Reviewed by jdoan-4 10 / 10 / 10

To become immortal, and then die

So says the novelist in response to Patricia's question, "What do you hope to attain out of life?" That response is the philosophy of the film and of every character in the film. All want to be in control of their destiny. All want to be something that they are not. None are able to do any of these things. They are all contradictions. How can you die as an immortal? How can Patricia be free and independent is so many other things determine what she can do? How can this film transcend the screen while existing on the screen? This is an amazing film to watch. Goddard fills every scene with ingenuity and energy. He puts his actors in a beautiful environment and lets them do their thing. And they do it extremely well. The actors are beautiful. Not just cosmetically, but spiritually and psychologically. I am not sure that I liked either of the two main characters. I am sure I could not keep my eyes off them. I could not take my eyes off the screen. Techniques that novices today use for no substantial purpose are utilized by Goddard to amazing effect. The greatest filmmakers are the great editors. Goddard makes the editing a character itself. It is the nervous narrator hurrying the film along. It breathlessly awaits the next scene, and leads us to do the same. I like the way Goddard spends prodigious time simply watching his characters. The conversation scene at the center of the film is amazingly long and drawn out, yet I did not find it boring. I found it fascinating. People are fascinating. Everyone is trying to be something. It takes tremendous talent to indulge in the minutiae of existence. A great film.

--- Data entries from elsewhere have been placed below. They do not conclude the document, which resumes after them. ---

Relaxed structures: YSc2Pd4In

In YSc2Pd4In, one Y atom in 4 was replaced by La, Gd or Hf. All runs used one cell of 32 atoms, in which the atoms and the lattice relaxed.

YSc2Pd4In (R-3m), relaxed in PBEsol (our DFT code):
{"group": "R-3m", "cell": {"a": 4.678, "c": 22.92}, "sites": [["In", "3b", 0, 0, 0.5], ["Pd", "6c", 0, 0, 0.124], ["Pd", "6c", 0, 0, 0.377], ["Sc", "6c", 0, 0, 0.2446], ["Y", "3a", 0, 0, 0]]}

YSc2Pd4In (R-3m), relaxed in mBEEF (VASP):
{"group": "R-3m", "cell": {"a": 4.712, "c": 23.227}, "sites": [["In", "3b", 0, 0, 0.5], ["Pd", "6c", 0, 0, 0.1239], ["Pd", "6c", 0, 0, 0.3786], ["Sc", "6c", 0, 0, 0.2437], ["Y", "3a", 0, 0, 0]]}

YSc2Pd4In (R-3m), relaxed in HSE06 (our DFT code):
{"group": "R-3m", "cell": {"a": 4.731, "c": 23.109}, "sites": [["In", "3b", 0, 0, 0.5], ["Pd", "6c", 0, 0, 0.1237], ["Pd", "6c", 0, 0, 0.3769], ["Sc", "6c", 0, 0, 0.244], ["Y", "3a", 0, 0, 0]]}

YSc2Pd4In (R-3m), relaxed in HISS (our DFT code):
{"group": "R-3m", "cell": {"a": 4.73, "c": 23.101}, "sites": [["In", "3b", 0, 0, 0.5], ["Pd", "6c", 0, 0, 0.1236], ["Pd", "6c", 0, 0, 0.3773], ["Sc", "6c", 0, 0, 0.2436], ["Y", "3a", 0, 0, 0]]}

La substituting for Y in YSc2Pd4In (R-3m), 1 in 4, relaxed in PBEsol (our DFT code):
{"group": "R-3m", "cell": {"a": 9.379, "c": 23.065}, "sites": [["In", "3b", 0, 0, 0.5], ["In", "9d", 0, 0.5, 0.5], ["La", "3a", 0, 0, 0], ["Pd", "6c", 0, 0, 0.1246], ["Pd", "6c", 0, 0, 0.3773], ["Pd", "18h", 0.0007, 0.5003, 0.1239], ["Pd", "18h", 0.0066, 0.5033, 0.3798], ["Sc", "6c", 0, 0, 0.2444], ["Sc", "18h", 0.0037, 0.5019, 0.2436], ["Y", "9e", 0, 0.5, 0]]}

La substituting for Y in YSc2Pd4In (R-3m), 1 in 4, relaxed in r2SCAN (our DFT code):
{"group": "R-3m", "cell": {"a": 9.451, "c": 23.344}, "sites": [["In", "3b", 0, 0, 0.5], ["In", "9d", 0, 0.5, 0.5], ["La", "3a", 0, 0, 0], ["Pd", "6c", 0, 0, 0.1246], ["Pd", "6c", 0, 0, 0.3782], ["Pd", "18h", 0.0009, 0.5004, 0.1237], ["Pd", "18h", 0.0075, 0.5037, 0.3812], ["Sc", "6c", 0, 0, 0.2438], ["Sc", "18h", 0.004, 0.502, 0.2428], ["Y", "9e", 0, 0.5, 0]]}

La substituting for Y in YSc2Pd4In (R-3m), 1 in 4, relaxed in HSE06 (our DFT code):
{"group": "R-3m", "cell": {"a": 9.498, "c": 23.219}, "sites": [["In", "3b", 0, 0, 0.5], ["In", "9d", 0, 0.5, 0.5], ["La", "3a", 0, 0, 0], ["Pd", "6c", 0, 0, 0.1245], ["Pd", "6c", 0, 0, 0.3773], ["Pd", "18h", 0.0006, 0.5003, 0.1237], ["Pd", "18h", 0.0078, 0.5039, 0.38], ["Sc", "6c", 0, 0, 0.2441], ["Sc", "18h", 0.0041, 0.502, 0.2429], ["Y", "9e", 0, 0.5, 0]]}

La substituting for Y in YSc2Pd4In (R-3m), 1 in 4, relaxed in HISS (our DFT code):
{"group": "R-3m", "cell": {"a": 9.498, "c": 23.224}, "sites": [["In", "3b", 0, 0, 0.5], ["In", "9d", 0, 0.5, 0.5], ["La", "3a", 0, 0, 0], ["Pd", "6c", 0, 0, 0.1245], ["Pd", "6c", 0, 0, 0.3775], ["Pd", "18h", 0.0005, 0.5003, 0.1236], ["Pd", "18h", 0.0083, 0.5041, 0.3805], ["Sc", "6c", 0, 0, 0.2437], ["Sc", "18h", 0.0042, 0.5021, 0.2423], ["Y", "9e", 0, 0.5, 0]]}

Gd substituting for Y in YSc2Pd4In (R-3m), 1 in 4, spin-polarized, relaxed in PBEsol (our DFT code):
{"group": "R-3m", "cell": {"a": 9.362, "c": 22.932}, "sites": [["Gd", "3a", 0, 0, 0], ["In", "3b", 0, 0, 0.5], ["In", "9d", 0, 0.5, 0.5], ["Pd", "6c", 0, 0, 0.124], ["Pd", "6c", 0, 0, 0.377], ["Pd", "18h", 0.0002, 0.5001, 0.124], ["Pd", "18h", 0.001, 0.5005, 0.3774], ["Sc", "6c", 0, 0, 0.2445], ["Sc", "18h", 0.0006, 0.5003, 0.2445], ["Y", "9e", 0, 0.5, 0]]}

Gd substituting for Y in YSc2Pd4In (R-3m), 1 in 4, spin-polarized, relaxed in r2SCAN (our DFT code):
{"group": "R-3m", "cell": {"a": 9.438, "c": 23.161}, "sites": [["Gd", "3a", 0, 0, 0], ["In", "3b", 0, 0, 0.5], ["In", "9d", 0, 0.5, 0.5], ["Pd", "6c", 0, 0, 0.1239], ["Pd", "6c", 0, 0, 0.3775], ["Pd", "18h", 0.0002, 0.5001, 0.1238], ["Pd", "18h", 0.0013, 0.5006, 0.378], ["Sc", "6c", 0, 0, 0.244], ["Sc", "18h", 0.0008, 0.5004, 0.2439], ["Y", "9e", 0, 0.5, 0]]}

Gd substituting for Y in YSc2Pd4In (R-3m), 1 in 4, spin-polarized, relaxed in HSE06 (our DFT code):
{"group": "R-3m", "cell": {"a": 9.472, "c": 23.123}, "sites": [["Gd", "3a", 0, 0, 0], ["In", "3b", 0, 0, 0.5], ["In", "9d", 0, 0.5, 0.5], ["Pd", "6c", 0, 0, 0.124], ["Pd", "6c", 0, 0, 0.377], ["Pd", "18h", 0.0002, 0.5001, 0.1237], ["Pd", "18h", 0.002, 0.501, 0.3776], ["Sc", "6c", 0, 0, 0.2441], ["Sc", "18h", 0.0009, 0.5004, 0.2438], ["Y", "9e", 0, 0.5, 0]]}

Gd substituting for Y in YSc2Pd4In (R-3m), 1 in 4, spin-polarized, relaxed in HISS (our DFT code):
{"group": "R-3m", "cell": {"a": 9.471, "c": 23.109}, "sites": [["Gd", "3a", 0, 0, 0], ["In", "3b", 0, 0, 0.5], ["In", "9d", 0, 0.5, 0.5], ["Pd", "6c", 0, 0, 0.1239], ["Pd", "6c", 0, 0, 0.3773], ["Pd", "18h", 0.0002, 0.5001, 0.1237], ["Pd", "18h", 0.002, 0.501, 0.378], ["Sc", "6c", 0, 0, 0.2436], ["Sc", "18h", 0.0008, 0.5004, 0.2433], ["Y", "9e", 0, 0.5, 0]]}

Hf substituting for Y in YSc2Pd4In (R-3m), 1 in 4, relaxed in PBEsol (our DFT code):
{"group": "R-3m", "cell": {"a": 9.336, "c": 22.82}, "sites": [["Hf", "3a", 0, 0, 0], ["In", "3b", 0, 0, 0.5], ["In", "9d", 0, 0.5, 0.5], ["Pd", "6c", 0, 0, 0.1201], ["Pd", "6c", 0, 0, 0.3762], ["Pd", "18h", 0.0027, 0.5013, 0.876], ["Pd", "18h", 0.0149, 0.5075, 0.6261], ["Sc", "6c", 0, 0, 0.2448], ["Sc", "18h", 0.0012, 0.5006, 0.7548], ["Y", "9e", 0, 0.5, 0]]}

Hf substituting for Y in YSc2Pd4In (R-3m), 1 in 4, relaxed in r2SCAN (our DFT code):
{"group": "R-3m", "cell": {"a": 9.411, "c": 23.021}, "sites": [["Hf", "3a", 0, 0, 0], ["In", "3b", 0, 0, 0.5], ["In", "9d", 0, 0.5, 0.5], ["Pd", "6c", 0, 0, 0.1199], ["Pd", "6c", 0, 0, 0.3766], ["Pd", "18h", 0.0029, 0.5015, 0.8761], ["Pd", "18h", 0.0159, 0.5079, 0.6261], ["Sc", "6c", 0, 0, 0.2442], ["Sc", "18h", 0.0018, 0.5009, 0.7552], ["Y", "9e", 0, 0.5, 0]]}

Hf substituting for Y in YSc2Pd4In (R-3m), 1 in 4, relaxed in mBEEF (VASP):
{"group": "R-3m", "cell": {"a": 9.404, "c": 23.038}, "sites": [["Hf", "3a", 0, 0, 0], ["In", "3b", 0, 0, 0.5], ["In", "9d", 0, 0.5, 0.5], ["Pd", "6c", 0, 0, 0.1193], ["Pd", "6c", 0, 0, 0.3775], ["Pd", "18h", 0.0024, 0.5012, 0.8758], ["Pd", "18h", 0.018, 0.509, 0.626], ["Sc", "6c", 0, 0, 0.2435], ["Sc", "18h", 0.0025, 0.5012, 0.755], ["Y", "9e", 0, 0.5, 0]]}

Hf substituting for Y in YSc2Pd4In (R-3m), 1 in 4, relaxed in HSE06 (our DFT code):
{"group": "R-3m", "cell": {"a": 9.435, "c": 23.022}, "sites": [["Hf", "3a", 0, 0, 0], ["In", "3b", 0, 0, 0.5], ["In", "9d", 0, 0.5, 0.5], ["Pd", "6c", 0, 0, 0.1202], ["Pd", "6c", 0, 0, 0.3765], ["Pd", "18h", 0.0032, 0.5016, 0.8762], ["Pd", "18h", 0.0153, 0.5077, 0.6264], ["Sc", "6c", 0, 0, 0.2442], ["Sc", "18h", 0.0026, 0.5013, 0.755], ["Y", "9e", 0, 0.5, 0]]}

Hf substituting for Y in YSc2Pd4In (R-3m), 1 in 4, relaxed in HISS (our DFT code):
{"group": "R-3m", "cell": {"a": 9.434, "c": 22.994}, "sites": [["Hf", "3a", 0, 0, 0], ["In", "3b", 0, 0, 0.5], ["In", "9d", 0, 0.5, 0.5], ["Pd", "6c", 0, 0, 0.1204], ["Pd", "6c", 0, 0, 0.377], ["Pd", "18h", 0.003, 0.5015, 0.8761], ["Pd", "18h", 0.0153, 0.5076, 0.6262], ["Sc", "6c", 0, 0, 0.2437], ["Sc", "18h", 0.0031, 0.5015, 0.7552], ["Y", "9e", 0, 0.5, 0]]}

Reviewed by NykDex 10 / 10 / 10

Revolutionary. Brilliant. Oh so pretty

This Movie, a triumph of the French Nouvelle Vague, marks a turning point, not only for the Director, Jean-Luc Godard, but for anyone who sees it. The plot, though intriguing, is secondary to the incredible presentation. Use of hand-held cameras and jump-cuts (where the director cuts from one angle to a shot of the same angle two seconds later, a stylistic effect that can show freneticism or boredom) were revolutionary at the time, yet can still surprise and delight today. Jean Seaberg is excellent, with the nicest accent you'll ever hear, as are the supporting cast, all rounded stereotypes. But the leading man outshines all the others. A virtuoso display from Jean-Paul Belmondo as Michel Poiccard makes the viewer swoon and scorn in equal measures. He doesn't make it easy for us to empathize with him, yet we still do, and in doing, we feel we have earned something. Revolutionary. Brilliant. Oh so pretty.